Photo courtesy The Natural Stone Institute.
by Charles Muehlbauer
Natural stone products have perhaps the longest history of use of any construction material. Their usage was often governed by empirical design methods because everyone was comfortable with “the way things were being done.”
Materials introduced in modern eras typically underwent more vigorous testing and engineering to prove their worthiness as a construction component. For example, the number of standards and test methods for the use of steel in construction far outweighs the ones for stone. One of the reasons for this is steel, having been used in construction for only a couple of centuries, needed those quality control (QC) assurances to gain acceptance in the industry. Stone, with several millennia of historic use, did not require a similar validation of its usefulness in construction.
However, stone construction methods have changed; the days of loadbearing masonry walls built with massive, cubic sections of stone are no longer. Driven by cost-reduction desires and energy-efficiency requirements, today’s stone cladding is usually quite thin, frequently in the 30-mm (1 3⁄16-in.) range. This thin shell of stone then needs to be attached to the structure of the building by one of two methods: adhesion or mechanical anchorage.
Both adhesive and mechanical anchorage are used and accepted. However, there are limitations on what can be adhesively attached. Adhesive attachment of any masonry unit is limited to products not exceeding 73 kg/m2 (15 lb/sf) unit weight, 0.5 m2 (5 sf) in unit area, and 0.9 m (3 ft) in either the vertical or horizontal dimension. Stone products heavier or larger than these parameters must be mechanically anchored to the building.

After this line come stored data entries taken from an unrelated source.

{"compound": "Re₂₄Ti₅", "space_group": "I4̄3m", "system": "neutral vacancy on the titanium sublattice (next to 12 Re and 4 Ti), 29-atom simulation cell, Re-rich chemical potentials", "method": "GGA-PBEsol", "E_f [eV]": 3.11}
{"compound": "cubic SrTiO3", "space_group": "Pm-3m", "system": "neutral Sr vacancy, 35-atom cell, from the pure elements", "method": "GGA-PBEsol", "E_f [eV]": 8.75}
{"compound": "metallic rhodium", "system": "neutral rhodium vacancy, 27-atom supercell, referenced to the pure elements", "method": "r²SCAN", "E_f [eV]": 2.16, "experiment": "Rh (Fm-3m): vacancy formation energy 1.9 eV (from non-linear high-temperature specific heat, modulation calorimetry)"}
{"compound": "Ga₄AlP₄As", "space_group": "Cm", "system": "neutral arsenic antisite on the phosphorus site (site 1 of 4), 30-atom supercell, referenced to the pure elements", "method": "r2SCAN+D3(BJ)", "remark": "doubtful: it includes the strain energy of another functional's geometry", "E_f [eV]": 0.19}
{"compound": "TiSnS₄", "space_group": "P3m1", "system": "neutral native sulfur interstitial, 24-atom supercell, referenced to the pure elements", "method": "MACE-MPA-0+D3(BJ) (machine-learned potential)", "E_f [eV]": 0.64}
{"compound": "Cs₂FCl", "space_group": "R3̄m", "system": "neutral vacancy on the fluorine sublattice, biaxially strained by -1.2% in the (0001) plane (ordered-cell indices), supercell of 28 atoms, chemical potentials of the pure elements", "method": "DFT-LDA", "remark": "doubtful: it includes the strain energy of another functional's geometry", "E_f [eV]": 6.12}
{"compound": "titanium orthosilicate", "space_group": "F4̄3m", "system": "neutral vacancy on the oxygen sublattice, 24-atom supercell, referenced to the pure elements", "method": "SevenNet-l3i5 (machine-learned potential)", "E_f [eV]": 5.76}
{"compound": "W₃MoS₈", "space_group": "P6̄m2", "system": "neutral vacancy on the sulfur sublattice (site 2 of 4), 48-atom supercell, referenced to the pure elements", "method": "PET-OMat-S+D3(BJ) (machine-learned potential)", "E_f [eV]": 3.57}
{"compound": "Si₃GeSn₂", "space_group": "P3m1", "system": "neutral vacancy on the germanium sublattice, 24-atom supercell, referenced to the pure elements", "method": "PET-OMAD-S (machine-learned potential)", "E_f [eV]": 1.29}
{"compound": "Sn₂Si₃C₅", "space_group": "R3m", "system": "neutral vacancy on the silicon sublattice (site 3 of 3), 30-atom supercell, referenced to the pure elements", "method": "GGA-PBEsol", "E_f [eV]": 7.06}
{"compound": "LiCaN", "space_group": "Pnma", "system": "neutral calcium antisite on the lithium site, 24-atom supercell, referenced to the pure elements", "method": "r²SCAN", "E_f [eV]": 2.07}
{"compound": "Ga₅AlN₆", "space_group": "Cm", "system": "neutral vacancy on the nitrogen sublattice (site 2 of 6), 36-atom supercell, referenced to the pure elements", "method": "PBE+D4", "remark": "doubtful: it includes the strain energy of another functional's geometry", "E_f [eV]": 4.18}
{"compound": "barium titanium oxide", "space_group": "Pm", "system": "neutral vacancy on the barium sublattice, 30-atom supercell, referenced to the pure elements", "method": "MACE-MPA-0 (machine-learned potential)", "E_f [eV]": 8.26}
{"compound": "ScRuP", "space_group": "P-62m", "system": "neutral Ru vacancy, 27-atom cell, from the pure elements", "method": "GGA-PBEsol", "remark": "doubtful: it includes the strain energy of another functional's geometry", "E_f [eV]": 1.48}
{"compound": "GaAl₂N₃", "space_group": "P3m1", "system": "neutral gallium antisite on the aluminum site (site 3 of 4), 48-atom supercell, referenced to the pure elements", "method": "DFT-LDA", "remark": "doubtful: it includes the strain energy of another functional's geometry", "E_f [eV]": 1.82}
{"compound": "Re₂C", "space_group": "P6₃/mmc", "system": "neutral interstitial oxygen atom, 24-atom simulation cell, C-rich chemical potentials", "method": "DFT-LDA", "remark": "doubtful: it includes the strain energy of another functional's geometry", "E_f [eV]": 1.71}
{"compound": "SnGe7", "space_group": "I-42m", "system": "neutral Sn-on-Ge antisite (site 2 of 3), 32-atom cell, Sn-rich", "method": "r²SCAN", "remark": "doubtful: it includes the strain energy of another functional's geometry", "E_f [eV]": 0.11}
{"compound": "cobalt antimony sulfide", "space_group": "P2₁3", "system": "neutral sulfur antisite on the antimony site, 24-atom supercell, referenced to the pure elements", "method": "r²SCAN", "E_f [eV]": 0.53}
{"compound": "HfZrO4", "space_group": "Pmmn", "system": "neutral O vacancy (site 3 of 4), 48-atom cell, from the pure elements", "method": "GGA-PBEsol", "remark": "doubtful: it includes the strain energy of another functional's geometry", "E_f [eV]": 6.32}
{"compound": "ScGeSbTe₄", "space_group": "R3m", "system": "neutral vacancy on the tellurium sublattice (next to 3 Sb and 3 Sc), 28-atom supercell, referenced to the pure elements", "method": "DFT-LDA", "remark": "doubtful: it includes the strain energy of another functional's geometry", "E_f [eV]": 2.88}
{"compound": "In₂AsSb", "space_group": "P3m1", "system": "neutral vacancy on the antimony sublattice, biaxially strained by +1% in the (0001) plane, supercell of 36 atoms, pure-element chemical potentials", "method": "revPBE", "remark": "doubtful: it includes the strain energy of another functional's geometry", "E_f [eV]": 1.57}
{"compound": "rock-salt cadmium(II) oxide", "system": "neutral vacancy on the oxygen sublattice, 32-atom simulation cell, O-rich chemical potentials", "method": "GGA-PBE", "E_f [eV]": 2.57}
{"compound": "Hf₂Zr₂CN₃", "space_group": "Imm2", "system": "neutral vacancy on the hafnium sublattice (next to 2 C and 4 N), 32-atom supercell, referenced to the pure elements", "method": "GGA-PBE", "remark": "doubtful: it includes the strain energy of another functional's geometry", "E_f [eV]": 4.41}
{"compound": "HfTi₅N₆", "space_group": "P3̄m1", "system": "neutral vacancy on the titanium sublattice (site 3 of 3), 48-atom supercell, referenced to the pure elements", "method": "GGA-PBEsol", "E_f [eV]": 3.69}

Surprisingly, on smaller projects of less than perhaps several hundred square meters, the capacity of these anchors may not actually get tested. This is particularly true when an engineer’s stamp is not required on the stone anchorage design. Similar to the spacing of brick ties in a façade, there are industry-published “rules of thumb” about how many anchors are to be used for a given area of stone panel.

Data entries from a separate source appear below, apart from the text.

DFT results

Compound; Space group; System; Theory; Remark; Result
Y3ScS6; P21/m; -; a photodiode's simulation (drift-diffusion, with HSE06's gap and AMSET on r2SCAN's bands); -; "photodiode 3 dB bandwidth 12.18 GHz; η × f_3dB 11.59 GHz; saturation photocurrent per unit area 2945.4 A/cm²"
Zn2GeS4; I-4; wavelength: 580, thickness: 500, diameter: 5, bias: 0, gap: HSE06, bands: semilocal; a photodiode's simulation (drift-diffusion, with HSE06's gap and AMSET on r2SCAN's bands); for evenly absorbed light, since the calculation absorbs none; "photodiode 3 dB bandwidth 15.33 GHz; saturation photocurrent per unit area 4991.0 A/cm²"
HfGe2O6; C2/c; -; a photodiode's simulation (drift-diffusion, with HSE06's gap and AMSET on r2SCAN's bands); -; "photodiode 3 dB bandwidth 3.33 GHz; η × f_3dB 3.33 GHz; saturation photocurrent per unit area 344.5 A/cm²; photodiode quantum efficiency (QE) at 193 nm 100 %"
CaSnO3; Pnma; wavelength: 266, thickness: 1200, diameter: 40, bias: 3, gap: G0W0, bands: semilocal; a photodiode's simulation (drift-diffusion, with G0W0's gap and AMSET on r2SCAN's bands); for evenly absorbed light, since the calculation absorbs none; "photodiode 3 dB bandwidth 0.99 GHz; saturation photocurrent per unit area 518.5 A/cm²"
SrHBr; P4/nmm; -; a photodiode's simulation (drift-diffusion, with HSE06's gap and AMSET on r2SCAN's bands); for evenly absorbed light, since the calculation absorbs none; "photodiode 3 dB bandwidth 1.06 GHz; saturation photocurrent per unit area 228.9 A/cm²"
NaInP2Se6; P-31c; wavelength: 213, thickness: 1000, diameter: 30, bias: 2, gap: HSE06, bands: semilocal; a photodiode's simulation (drift-diffusion, with HSE06's gap and AMSET on r2SCAN's bands); -; "photodiode 3 dB bandwidth 9.06 GHz; photodiode quantum efficiency (QE) at 213 nm 100 %; η × f_3dB 9.06 GHz; saturation photocurrent per unit area 612.7 A/cm²"
CsErO2; P63/mmc; wavelength: 193, thickness: 1000, diameter: 30, bias: 2, gap: HSE06, bands: semilocal; a photodiode's simulation (drift-diffusion, with HSE06's gap and AMSET on r2SCAN's bands); -; "photodiode 3 dB bandwidth 9.81 GHz; photodiode quantum efficiency (QE) at 193 nm 100 %; η × f_3dB 9.81 GHz; saturation photocurrent per unit area 1544.4 A/cm²"
Ra2Mg(BO3)2; R-3m; -; a photodiode's simulation (drift-diffusion, with HSE06's gap and AMSET on r2SCAN's bands); for evenly absorbed light, since the calculation absorbs none; "photodiode 3 dB bandwidth 0.706 GHz; saturation photocurrent per unit area 349.0 A/cm²"
AgZn2BO4; I-42m; wavelength: 280, thickness: 2000, diameter: 50, bias: 3, gap: HSE06, bands: semilocal; a photodiode's simulation (drift-diffusion, with HSE06's gap and AMSET on r2SCAN's bands); -; "photodiode 3 dB bandwidth 6.24 GHz; photodiode quantum efficiency (QE) at 280 nm 100 %; η × f_3dB 6.24 GHz; saturation photocurrent per unit area 294.2 A/cm²"
Pb3WO6; C2/c; -; a photodiode's simulation (drift-diffusion, with HSE06's gap and AMSET on r2SCAN's bands); for evenly absorbed light, since the calculation absorbs none; "photodiode 3 dB bandwidth 2.68 GHz; saturation photocurrent per unit area 3353.5 A/cm²"
CaAl2O4; P21/m; -; a photodiode's simulation (drift-diffusion, with HSE06's gap and AMSET on r2SCAN's bands); for evenly absorbed light, since the calculation absorbs none; "photodiode 3 dB bandwidth 2.79 GHz; saturation photocurrent per unit area 660.8 A/cm²"
X2-Sc2SiO5; C2/c; -; a photodiode's simulation (drift-diffusion, with HSE06's gap and AMSET on r2SCAN's bands); for evenly absorbed light, since the calculation absorbs none; "photodiode 3 dB bandwidth 1.21 GHz; saturation photocurrent per unit area 757.3 A/cm²"
Bi2S3; Pnma; -; a photodiode's simulation (drift-diffusion, with HSE06's gap and carriers and r2SCAN's spectrum); for evenly absorbed light, since the calculation absorbs none; "photodiode 3 dB bandwidth 0.86 GHz; saturation photocurrent per unit area 821.9 A/cm²"
Na2CdGe2S6; Cc; wavelength: 355, thickness: 2000, diameter: 80, bias: 5, gap: HSE06, bands: semilocal, hole mobility: 2; a photodiode's simulation (drift-diffusion from r2SCAN+rVV10 and HSE06, with an input set by hand); with an input set by hand; "photodiode 3 dB bandwidth 0.31 GHz; photodiode quantum efficiency (QE) at 355 nm 55 %; η × f_3dB 0.17 GHz; saturation photocurrent per unit area 75.3 A/cm²"
Bi2SeS2; R-3m; -; a photodiode's simulation (drift-diffusion, with HSE06's gap and carriers and r2SCAN+rVV10's spectrum); -; "photodiode 3 dB bandwidth 6.84 GHz; η × f_3dB 6.83 GHz; saturation photocurrent per unit area 1884.2 A/cm²; photodiode quantum efficiency (QE) at 850 nm 100 %"
CuPN2; I-42d; -; a photodiode's simulation (drift-diffusion, with HSE06's gap and carriers and r2SCAN's spectrum); for evenly absorbed light, since the calculation absorbs none; "photodiode 3 dB bandwidth 4.25 GHz; saturation photocurrent per unit area 824.1 A/cm²"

For instance, Chapter 15 of the Natural Stone Institute’s (NSI’s) Dimension Stone Design Manual recommends using four anchors for panels up to 1.1 m2 (12 sf), and two extra anchors for every additional 0.75 m2 (8 sf). The recommendation is accompanied by a host of cautions, as it should be, since multiple anchorage locations on a stone panel do not always equate to uniform loading of those anchors, and there needs to be some discretion used in the selection and performance verification of the anchor in the stone. However, for someone applying a stone base course to a retail store front, following this rule of thumb is likely adequate. If the stone is being installed at higher levels or in regions of greater loads, building professionals need to get serious about verifying loads, anchor capacities, and safety factors.
Testing stone anchorage
ASTM C1242, Standard Guide for Selection, Design, and Installation of Dimension Stone Attachment Systems, governs natural dimension stone attachments. This guide is written from the perspective of “best practices” as opposed to a “minimum practices” guide. It is also written with frequent usage of permissive language, as opposed to mandatory language. Therefore, much of the guide’s content is to be interpreted as suggestion rather than rule.

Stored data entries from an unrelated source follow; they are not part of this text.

First-principles data

Calculations on cubic TaTi<sub>3</sub>O [Pm-3m] with PBEsol (remark: without LO-TO splitting) yield a highest-frequency Γ mode without LO–TO splitting of 561 cm-1.
Calculations on orthorhombic Ge<sub>7</sub>C [Amm2] with HSE06 (remark: without LO-TO splitting) yield a highest-frequency Γ mode without LO–TO splitting of 553 cm-1.
With r2SCAN, we obtain for monoclinic ScYO<sub>4</sub> [Cm] (P = 3 GPa) (remark: without LO-TO splitting) a highest-frequency Γ mode without LO–TO splitting of 933 cm-1.
With r2SCAN, we obtain for V2Co3Ni [Cmmm] (remark: without LO-TO splitting) a highest-frequency Γ mode without LO–TO splitting of 312 cm-1.
Calculations on monoclinic ordered Ga<sub>0.25</sub>Al<sub>0.75</sub>P<sub>0.75</sub>Sb<sub>0.25</sub> [Cm] (-2% axial strain in the [010] direction) with PET-OMat-S (machine-learned potential) (remark: without LO-TO splitting) yield a highest-frequency Γ mode without LO–TO splitting of 412 cm-1.
Calculations on orthorhombic CsPbBr3 [Pnma] with r2SCAN (remark: without LO-TO splitting) yield a highest-frequency Γ mode without LO–TO splitting of 148 cm-1.
With PET-OMat-S (machine-learned potential), we obtain for tetragonal Zn<sub>2</sub>Ni<sub>3</sub>W [P4/mmm] (remark: without LO-TO splitting) a highest-frequency Γ mode without LO–TO splitting of 247 cm-1.
Calculations on hexagonal AlTa<sub>2</sub> [P6<sub>3</sub>/mmc] with vdW-DF3-opt2 (remark: without LO-TO splitting) yield a highest-frequency Γ mode without LO–TO splitting of 354 cm-1.
With vdW-DF-cx, we obtain for tetragonal Bi<sub>2</sub>Ca<sub>2</sub>Sr<sub>3</sub>O<sub>2</sub> [P-4m2] (remark: without LO-TO splitting) a highest-frequency Γ mode without LO–TO splitting of 396 cm-1.
Calculations on monoclinic Al<sub>6</sub>Pt [C2/m] with EAM (force field) (remark: without LO-TO splitting) yield a highest-frequency Γ mode without LO–TO splitting of 314 cm-1.
Calculations on orthorhombic YGeNO<sub>2</sub> [Imma] with r2SCAN (remark: without LO-TO splitting) yield a highest-frequency Γ mode without LO–TO splitting of 794 cm-1.
With PBEsol, we obtain for Mg2CdSc6Hg3 [Cmmm] (remark: without LO-TO splitting) a highest-frequency Γ mode without LO–TO splitting of 281 cm-1.
Calculations on tetragonal ordered BaZr<sub>0.5</sub>Ti<sub>0.5</sub>N<sub>2</sub> [P4mm] (ε<sub>biax</sub> = -1.2% in the (001) plane) with MACE-MPA-0 (machine-learned potential) (remark: without LO-TO splitting) yield a highest-frequency Γ mode without LO–TO splitting of 710 cm-1.
With PBEsol, we obtain for TlGeP [P3m1] (on the lattice of AlGeP) (remark: without LO-TO splitting) a highest-frequency Γ mode without LO–TO splitting of 440 cm-1.
With MACE-MPA-0 (machine-learned potential), we obtain for orthorhombic BiGaO<sub>4</sub> [Cmmm] (+4.5% shear, axes [100] and [001]) (remark: without LO-TO splitting) a highest-frequency Γ mode without LO–TO splitting of 603 cm-1.
Calculations on tetragonal BaRbSb [P4/nmm] with r2SCAN (remark: without LO-TO splitting) yield a highest-frequency Γ mode without LO–TO splitting of 103 cm-1.
Calculations on hexagonal Pd<sub>5</sub>Ni [P-62m] with r2SCAN (remark: without LO-TO splitting) yield a highest-frequency Γ mode without LO–TO splitting of 216 cm-1.
Calculations on tetragonal ZnY<sub>2</sub> [I4/mcm] with PBEsol (remark: without LO-TO splitting) yield a highest-frequency Γ mode without LO–TO splitting of 158 cm-1.
With HSE06+D3(BJ), we obtain for hexagonal ordered W<sub>0.25</sub>Mo<sub>0.75</sub>S<sub>2</sub> [P-6m2] (+2.25% shear, axes [1-100] and [0001]) (remark: without LO-TO splitting) a highest-frequency Γ mode without LO–TO splitting of 506 cm-1.
Calculations on tetragonal ordered In<sub>0.6</sub>Al<sub>0.4</sub>N [I-4m2] with r2SCAN (remark: without LO-TO splitting) yield a highest-frequency Γ mode without LO–TO splitting of 709 cm-1.
Calculations on SrRuTeO6 [P312] (-2.4% uniaxial strain along [0001]) with HSE06 (remark: without LO-TO splitting) yield a highest-frequency Γ mode without LO–TO splitting of 701 cm-1.
With HSE06, we obtain for Sr3Ga2SnSi [Imm2] (remark: without LO-TO splitting) a highest-frequency Γ mode without LO–TO splitting of 274 cm-1.
Calculations on rhombohedral Ge<sub>9</sub>C [R3m] with PET-OMAD-S (machine-learned potential) (remark: without LO-TO splitting) yield a highest-frequency Γ mode without LO–TO splitting of 609 cm-1.
With LDA, we obtain for trigonal ordered Ga<sub>0.75</sub>Al<sub>0.25</sub>As<sub>0.25</sub>Sb<sub>0.75</sub> [P3m1] (remark: without LO-TO splitting) a highest-frequency Γ mode without LO–TO splitting of 333 cm-1.
With SevenNet-0+D3(BJ) (machine-learned potential), we obtain for monoclinic Al<sub>2</sub>ZnSrO<sub>5</sub> [C2] (remark: without LO-TO splitting) a highest-frequency Γ mode without LO–TO splitting of 884 cm-1.
With PBEsol, we obtain for tetragonal Mn<sub>3</sub>VNb<sub>2</sub> [P4/mmm] (ε<sub>biax</sub> = +3% in the (110) plane) (remark: without LO-TO splitting) a highest-frequency Γ mode without LO–TO splitting of 316 cm-1.
Calculations on tetragonal RuMoNb<sub>2</sub> [P4/mmm] with PBEsol (remark: without LO-TO splitting) yield a highest-frequency Γ mode without LO–TO splitting of 254 cm-1.
With HSE06, we obtain for triclinic MoLuO<sub>4</sub>Br [P-1] (remark: without LO-TO splitting) a highest-frequency Γ mode without LO–TO splitting of 990 cm-1.
Calculations on orthorhombic Ga<sub>3</sub>BP<sub>3</sub>Sb [Amm2] (lattice fixed to that of Al<sub>3</sub>BP<sub>3</sub>Sb) with r2SCAN (remark: without LO-TO splitting) yield a highest-frequency Γ mode without LO–TO splitting of 591 cm-1.
Calculations on trigonal Zn<sub>2</sub>HgCd<sub>3</sub>Se<sub>6</sub> [P3m1] with PET-OMat-S (machine-learned potential) (remark: without LO-TO splitting) yield a highest-frequency Γ mode without LO–TO splitting of 211 cm-1.
Calculations on monoclinic TiSn<sub>2</sub>Se<sub>6</sub> [C2/m] with r²SCAN+rVV10 (remark: without LO-TO splitting) yield a highest-frequency Γ mode without LO–TO splitting of 270 cm-1.
With PBEsol, we obtain for Zn3CdO2S2 [C2] (+3% biaxial strain in the (001) plane, other dimensions held) (remark: without LO-TO splitting) a highest-frequency Γ mode without LO–TO splitting of 414 cm-1.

It is also unlikely it will ever be referenced in building codes, since they are always written in mandatory language and focus on minimum standards required for public safety, rather than best practices. Being a guide makes the enforcement of ASTM C1242’s content much more difficult, yet the document contains valuable information. It is one of the few documents with recommended safety factors for stone attachments.
Predictably, the recommendation is accompanied by a host of cautions and warnings saying the factors of safety may not be adequate in all cases, but they at least provide a starting point from which one can make modifications. The recommended factors of safety in ASTM C1242 vary greatly by the geological type of stone, as seen in Figure 1. It may seem alarming to some people to know travertine, for example, is recommended to have almost three times the factor of safety as granite. However, the recommendations are influenced by the variability of the stone and the concern of strength degradation over time. Sedimentary stones, such as limestone, travertine, and sandstone, are typically the most variable types.
Physical and mechanical test results in these stones will frequently have noisy data sets with large standard deviations. Additionally, there is no published test method within ASTM to assess degradation of strength due to weathering exposure. Both the variability of the material and the concern of possible degradation of strength over time are unknowns which the authors of ASTM C1242 have guarded against by recommending a high factor of safety.
There are two methods within ASTM to test stone anchorage. One is ASTM C1354, Standard Test Method for Strength of Individual Stone Anchorages in Dimension Stone. The other is a far more involved procedure titled ASTM C1201, Standard Test Method for Structural Performance of Exterior Dimension Stone Cladding Systems by Uniform Static Air Pressure Difference. ASTM C1201 was originally published in 1991, and the ASTM C1354 procedure did not arrive until five years later. This does not mean anchors were not tested prior to 1996, but that there was no standardized, published protocol for the laboratory to follow.